→ **What is required**:
From the smartwatch comments:
(a) What saying is quoted as something "they say"?
(b) What does one commenter carry anyway for running?
(c) What should the proposed "unsmart" button do?

Yeah, but does it come in brown??
az0
You know what they say: "The plural of Anecdote is not Data".
Wouldn't that be "the plural of anecdote are not data"?
/Throws grammar grenade and runs.
(I see you capitalised it, are you be referring to this Data)
Calling someone a "hater" only means you can not rationally rebut their argument.
Hardly needs OLED - a mono watch could do a blue-screen
If they can produce a smartwatch that does it's job and does not need an smartphone to operate I'm in for one.
I carry GPS watches anyway for running. And most of the people who runs huge mileage do not carry phones either.
Yes, I know. it's stupid, you could carry one in the camel back when running trail... but it's kinda symbolic for us not to carry a stupid arm thingy with the phone. And of course no headphones, but that's for obvious safety reasons.
Back to topic: A watch with strapless heart rate meter and GPS and which did not need a phone to work but that could be just synched with a PC / Mac (or tablet) would be ideal. If possible with a "sportive" design, like rubber / plastic straps and light weight making it suitable for wearing while on trail. A full-blown battery slurping app is not necessary as it is of no use on the way and with a battery life this long it would be great for ultras.
Ah, and an "unsmart" button to set the watch in sporting mode so that it does not bother you with the "smart" features as I seriously doubt that somebody will pay attention to his email or whatsapp when he is in the middle of a trail or trying a one-rep-max in the gym (and even when not, when I'm training I in "fuck you all" mode).

→ **Material provided**:
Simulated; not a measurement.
{"formula": "CrO2", "space_group": "P4_2/mnm", "property": "relaxed structure and ground state", "method": {"name": "r²SCAN+D4", "program": "dft", "in_general": "The crystal is relaxed with density functional theory in a plane-wave PAW code, using r²SCAN+D4, with spin. That is r²SCAN, a meta-GGA functional, with the D4 correction for dispersion forces. DFT starts from a learned potential's guess (PET-MAD or PET-OMat) where that lies near the starting structure, and from the starting structure too where the guess goes far. A few collinear magnetic orders are tried wherever a moment survives, and the relaxation keeps the starting symmetry unless such an order lowers it. All this is at 0 K, for perfectly ordered crystals, without zero-point energy, spin–orbit coupling or a Hubbard U. D4 adds an attraction between pairs of atoms, whose strength goes by their elements, their numbers of neighbours and their estimated charges, and a term for triples. For many elements the pairs' strength can change abruptly with the number of neighbours, which put steps of up to 40 meV per atom in the energies of their measured crystals as we scaled the cells. Such steps turned up with Be, Na, Mg, K, Ca, Cr, Mn, Fe, Co, Ni, Rb, Sr, Tc, Ru, Pd, In, Sn, Cs, Ba, Eu, Re, Os, Tl and Pb, though seldom with some of them. Smaller ones, of up to about 7 meV per atom, also turned up with some of the other elements, most often Mo and W.", "caveats": ["The ground state's runs didn't search the filling of the open d or f shell, so a state of lower energy, perhaps with a gap, may have been missed."]}, "notes": ["The dispersion term of r²SCAN+D4 can change abruptly with an atom's number of neighbours. As we scaled measured crystals' cells, this put steps of up to 41 meV per atom in the energies of some with Cr. We didn't check this crystal or its elements' references for such a step. One could make its cell and energy wrong."], "values": {"volume_Å3_per_atom": 9.34, "density_g_per_cm3": 4.98, "formation_energy_eV_per_atom": -2.255, "band_gap_eV": 0.0, "magnetic_order": "ferromagnetic", "net_spin_moment_μB_per_formula_unit": 2.0, "largest_atomic_spin_moment_μB": 1.82}, "structure": {"cell": {"a": 4.39, "c": 2.907}, "sites": [["Cr", "2a", 0, 0, 0], ["O", "4f", 0.3026, 0.3026, 0]], "relaxed_in": "r²SCAN+D4", "starting_structure": "a measured one from the Crystallography Open Database", "before_relaxation": {"space_group": "P4_2/mnm", "cell": {"a": 4.421, "c": 2.917}, "sites": [["Cr", "2a", 0, 0, 0], ["O", "4f", 0.301, 0.301, 0]]}}, "measured": ["Measured at an unlisted temperature: a = 4.421 Å and c = 2.917 Å (Baur and Khan, Acta Crystallographica B, 1971; COD 9007540). The relaxed volume is 1.7% smaller. In the measured cell, the relaxed fractional coordinates put every atom within 0.01 Å of its measured place."], "notes_on_the_results": {"notes": ["Relaxed CrO₂: space group P4_2/mnm, 6 atoms in the primitive cell, 9.34 Å³ per atom, 4.98 g/cm³", "Neighbours: Cr has 6 O (2 at 1.88 and 4 at 1.90 Å) [CrO₆ octahedron, angles 80 to 100°]. O has 3 Cr (1 at 1.88 and 2 at 1.90 Å). The shortest Cr–Cr distance is 2.91 Å.", "Formation energy: −2.255 eV per atom, from antiferromagnetic bcc Cr (space group Im-3m) and O₂ molecules.", "Magnetism: ferromagnetic, with a net moment of 2.00 μB per formula unit (μ₀M = 0.832 T). The moments within atomic spheres, whose radii are about 0.4 of each atom's shortest bond and so grow with it, are Cr 1.82, O −0.11 μB.", "This is the lowest state found from 16 collinear starts. On the structure relaxed from parallel spins, rougher runs with fewer k-points give the states these energies in meV per Cr, by the share of Cr–Cr pairs that are opposed: parallel, 0; none at 2.91 Å, 1/4 at 3.43 Å and half at 4.39 Å, +49; half at 2.91 Å, 1/4 at 3.43 Å and none at 4.39 Å, +74; none at 2.91 Å, half at 3.43 Å and half at 4.39 Å, +86; all at 2.91 Å, half at 3.43 Å and half at 4.39 Å, +170. With each relaxed and with the full k-points, the best other state lies 49 meV per Cr higher. The best other state turns over less often than the simplest orders do, as with two layers up and two down, or unevenly, as with one spin in four. The lowest of those simplest orders lies at +151 meV per Cr with the full k-points. The list leaves out further states, from +154 up.", "Band gap (r²SCAN+D4): none, so it is a metal. Its electrons could fill whole bands, but these overlap the next by at least 1.00 eV. The density of states at the Fermi level, averaged over about 0.1 eV, is 0.14 per eV per atom. Its spin polarisation is 100%, in favour of the majority spin. It is a half-metal: the minority spin has a gap of 2.48 eV, with the Fermi level 0.99 eV above the gap's lower edge."]}, "run_times": {"this_calculation": ["r²SCAN+D4 single point, 23 runs: from 2 s (6 atoms, 300 k-points, light settings) to 29 s (12 atoms, 160 k-points, spin-polarised, light settings) on 4 vCPUs, summing to 4.8 min.", "r²SCAN+D4 single point, 4 runs (spin-polarised): from 14 s (12 atoms, 768 k-points) to 41 s (12 atoms, 780 k-points) on 16 vCPUs, summing to 95 s.", "r²SCAN+D4 relaxation (6 atoms, 648 k-points, spin-polarised, 8 steps): 63 s on 4 vCPUs (AMD EPYC).", "r²SCAN+D4 relaxation, 5 runs (spin-polarised): from 40 s (24 atoms, 100 k-points, 7 steps) to 62 s (12 atoms, 350 k-points, 10 steps) on 16 vCPUs, summing to 4.1 min.", "r²SCAN+D4 single point with band energies (6 atoms, 1,536 k-points, bands at 354 k-points, spin-polarised): 9 s on 16 vCPUs (AMD EPYC).", "r²SCAN+D4 single point with band energies (6 atoms, 1,536 k-points, bands at 14 k-points, spin-polarised): 24 s on 4 vCPUs (AMD EPYC).", "Together these used 2.0 vCPU-hours."]}}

→ **Answer below**:
(a) "The plural of Anecdote is not Data."
(b) GPS watches.
(c) Set the watch in sporting mode so that it does not bother the wearer with the "smart" features.